Major issues with AB 1X


By Loren Kaye
Posted 11/16/2007

The health care reform legislation approved by the Assembly Health Committee this week has at least five profoundly disturbing flaws that doom the proposal to failure.

  1. The bill creates a new entitlement program with no means for controlling cost or utilization.  An individual is eligible for a subsidy if he or she is a legal resident of California between 19 and 64, has family income below  300% of the federal poverty rate, is ineligible for Medi-Cal, and does not have employer-sponsored health coverage.  Even though the program must maintain a balance of expenditures and revenues, the bill specifically prohibits the Board from denying enrollment to any eligible person in order to ensure fiscal solvency of the fund.  This creates a Medi-Cal type scenario, where the only way to adjust spending is to cut health plan/provider rates or cut benefits. 
  2. The entitlement is still profoundly underfunded.  After taking into account the employer and employee premiums and given a (conservative) family premium of $640 monthly, the state subsidies for families under 300% FPL would range from 40% to 90% of the monthly premium.
  3. Nunez says “tobacco taxes would be a more stable source of funding.”  More stable than some, but definitely declining. Tobacco tax revenues have a long-term downward trend – by design.  A conservative calculation:  Nunez claims the $2 tax will raise $1.8 billion (after backfilling lost Props 10 and 99 revenues).  If you assume that money is spent entirely on health care in 2008-09, then in five years (2013-14): (a) revenues will have dropped to $1.4 billion, and (b) spending driven by health care premium inflation will have grown to $2.4 billion.
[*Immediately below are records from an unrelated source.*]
DFT results

AuGa (space group Pnma), Pt at the Au position, 1 out of 16 by HSE12 -> mean density of states in a window of roughly ±0.4 eV centred on E$_{F}$ 0.203 states/eV per atom
SnGe$_{14}$C (space group P3m1), neutral interstitial C, supercell size: 48 atoms by r2SCAN meta-GGA -> mean density of states in a window of roughly ±0.4 eV centred on E$_{F}$ 0.082 states/eV per atom
La$_{3}$CuN$_{3}$ (space group P4/mmm), neutral interstitial H atom, supercell size: 28 atoms by HSE06 hybrid DFT -> mean density of states in a window of roughly ±0.4 eV centred on E$_{F}$ 0.161 states/eV per atom
Ti$_{3}$Te$_{2}$Se$_{2}$ (space group Pm) by r2SCAN meta-GGA -> mean density of states in a window of roughly ±0.4 eV centred on E$_{F}$ 0.635 states/eV per atom
V$_{3}$Cu$_{2}$ (space group I4/mmm) by BEEF-vdW -> mean density of states in a window of roughly ±0.4 eV centred on E$_{F}$ 0.828 states/eV per atom
Ca$_{2}$LaSe$_{3}$ (space group P-3m1), Br at the Se position (next to 3 Ca and 3 La), 1 out of 12 by mBEEF -> mean density of states in a window of roughly ±0.4 eV centred on E$_{F}$ 0.335 states/eV per atom
Ru$_{2}$Al$_{3}$ (space group I4/mmm), Fe at the Al position (next to 6 Al and 8 Ru), 1 out of 15 by r2SCAN meta-GGA -> mean density of states in a window of roughly ±0.4 eV centred on E$_{F}$ 0.306 states/eV per atom, DOS spin polarization near E$_{F}$ 0.82 %, net μ$_{spin}$ per cell 3.15 Bohr magnetons, maximum atom-resolved spin moment 3.167 Bohr magnetons
HfTiMnRh (space group P4mm), neutral Rh-on-Hf antisite, 32-atom cell by r2SCAN meta-GGA -> mean density of states in a window of roughly ±0.4 eV centred on E$_{F}$ 0.537 states/eV per atom
Y$_{2}$Pd$_{6}$P$_{3}$ (space group P31m), neutral Y-on-Pd antisite defect (3-fold site), supercell size: 33 atoms by DFT (PBEsol) -> mean density of states in a window of roughly ±0.4 eV centred on E$_{F}$ 0.436 states/eV per atom
ScHfZr$_{6}$ (space group Amm2), neutral Sc-on-Zr antisite defect (site 2 of 4), supercell size: 32 atoms by r2SCAN+D3(BJ)-ATM+SOC -> mean density of states in a window of roughly ±0.4 eV centred on E$_{F}$ 0.875 states/eV per atom
AuAgCu$_{2}$ (space group P4/mmm) by DFT (PBEsol) -> mean density of states in a window of roughly ±0.4 eV centred on E$_{F}$ 0.276 states/eV per atom
Ti2InGa (space group P4/mmm) by HSE06 hybrid DFT -> mean density of states in a window of roughly ±0.4 eV centred on E$_{F}$ 0.482 states/eV per atom
TaW$_{3}$SSe$_{7}$ (space group Cm), neutral W-on-Se antisite defect (site 1 of 7), supercell size: 24 atoms by r2SCAN meta-GGA -> mean density of states in a window of roughly ±0.4 eV centred on E$_{F}$ 0.392 states/eV per atom
TaZn$_{2}$Ga$_{4}$ (space group I4/mmm), Sn at the Ga position, 1 out of 16 by HSE06 hybrid DFT -> mean density of states in a window of roughly ±0.4 eV centred on E$_{F}$ 0.330 states/eV per atom
CrMnPd6 (space group P4/mmm), Mo substituting for Mn, 1 in 4 by r2SCAN meta-GGA -> mean density of states in a window of roughly ±0.4 eV centred on E$_{F}$ 1.002 states/eV per atom, DOS spin polarization near E$_{F}$ 29.59 %, net μ$_{spin}$ per cell 26.92 Bohr magnetons, maximum atom-resolved spin moment 4.322 Bohr magnetons
Ni$_{2}$AuAgSn$_{4}$ (space group C2/m), neutral Sn vacancy (next to 1 Ag, 2 Au and 3 Ni), supercell size: 32 atoms by DFT (PBEsol) -> mean density of states in a window of roughly ±0.4 eV centred on E$_{F}$ 0.502 states/eV per atom
β-MoGe2 (space group I4/mmm), Cd substituting for Ge, 25% Cd by DFT-LDA -> mean density of states in a window of roughly ±0.4 eV centred on E$_{F}$ 0.568 states/eV per atom
Hf$_{5}$AlSn$_{2}$ (space group C2/c), neutral Sn-on-Al antisite defect, supercell size: 32 atoms by HSE06 hybrid DFT -> mean density of states in a window of roughly ±0.4 eV centred on E$_{F}$ 0.580 states/eV per atom
V$_{3}$Co$_{4}$Ga (space group Fmmm) by r2SCAN meta-GGA (remark: doubtful) -> mean density of states in a window of roughly ±0.4 eV centred on E$_{F}$ 0.599 states/eV per atom
HfZrB4 (space group P6/mmm) by HSEsol+SOC -> mean density of states in a window of roughly ±0.4 eV centred on E$_{F}$ 0.080 states/eV per atom
LaPtNiAl (space group R3m) by DFT (PBEsol) -> mean density of states in a window of roughly ±0.4 eV centred on E$_{F}$ 0.570 states/eV per atom
Pt$_{3}$Ag$_{5}$ (space group P4/mmm), neutral Pt vacancy (next to 4 Ag and 8 Pt), supercell size: 32 atoms by DFT-LDA -> mean density of states in a window of roughly ±0.4 eV centred on E$_{F}$ 0.700 states/eV per atom
ScIrAu$_{2}$ (space group P4/mmm) by DFT-LDA -> mean density of states in a window of roughly ±0.4 eV centred on E$_{F}$ 0.192 states/eV per atom
MnCo$_{4}$Ga$_{3}$ (space group Pmmm), neutral Ga vacancy (8-fold site), supercell size: 32 atoms by r2SCAN meta-GGA -> mean density of states in a window of roughly ±0.4 eV centred on E$_{F}$ 0.612 states/eV per atom, DOS spin polarization near E$_{F}$ -20.78 %, net μ$_{spin}$ per cell 30.13 Bohr magnetons, maximum atom-resolved spin moment 3.408 Bohr magnetons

In just five years, then, the gap between spending and revenues – for this entitlement program – will be $1 billion, in effect reducing the purchasing power of the tobacco tax increase by half.
  4. Tax subsidies for the wealthy.  A family of four making nearly $93,000 would qualify for a tax credit, if its health care out-of-pocket costs exceeded $500 a month. 
  5. The new, expensive entitlement for the Cal-CHIPP pool and expanded Medi-Cal are not contingent on the passage of new revenues at the ballot.  If this bill passes and is signed, the new entitlements, as well as the coverage mandates, guarantee issue of insurance, and all the rest take effect, no matter if there is money to finance it.  This is an extraordinary - and irresponsible - disconnect between policy and budget.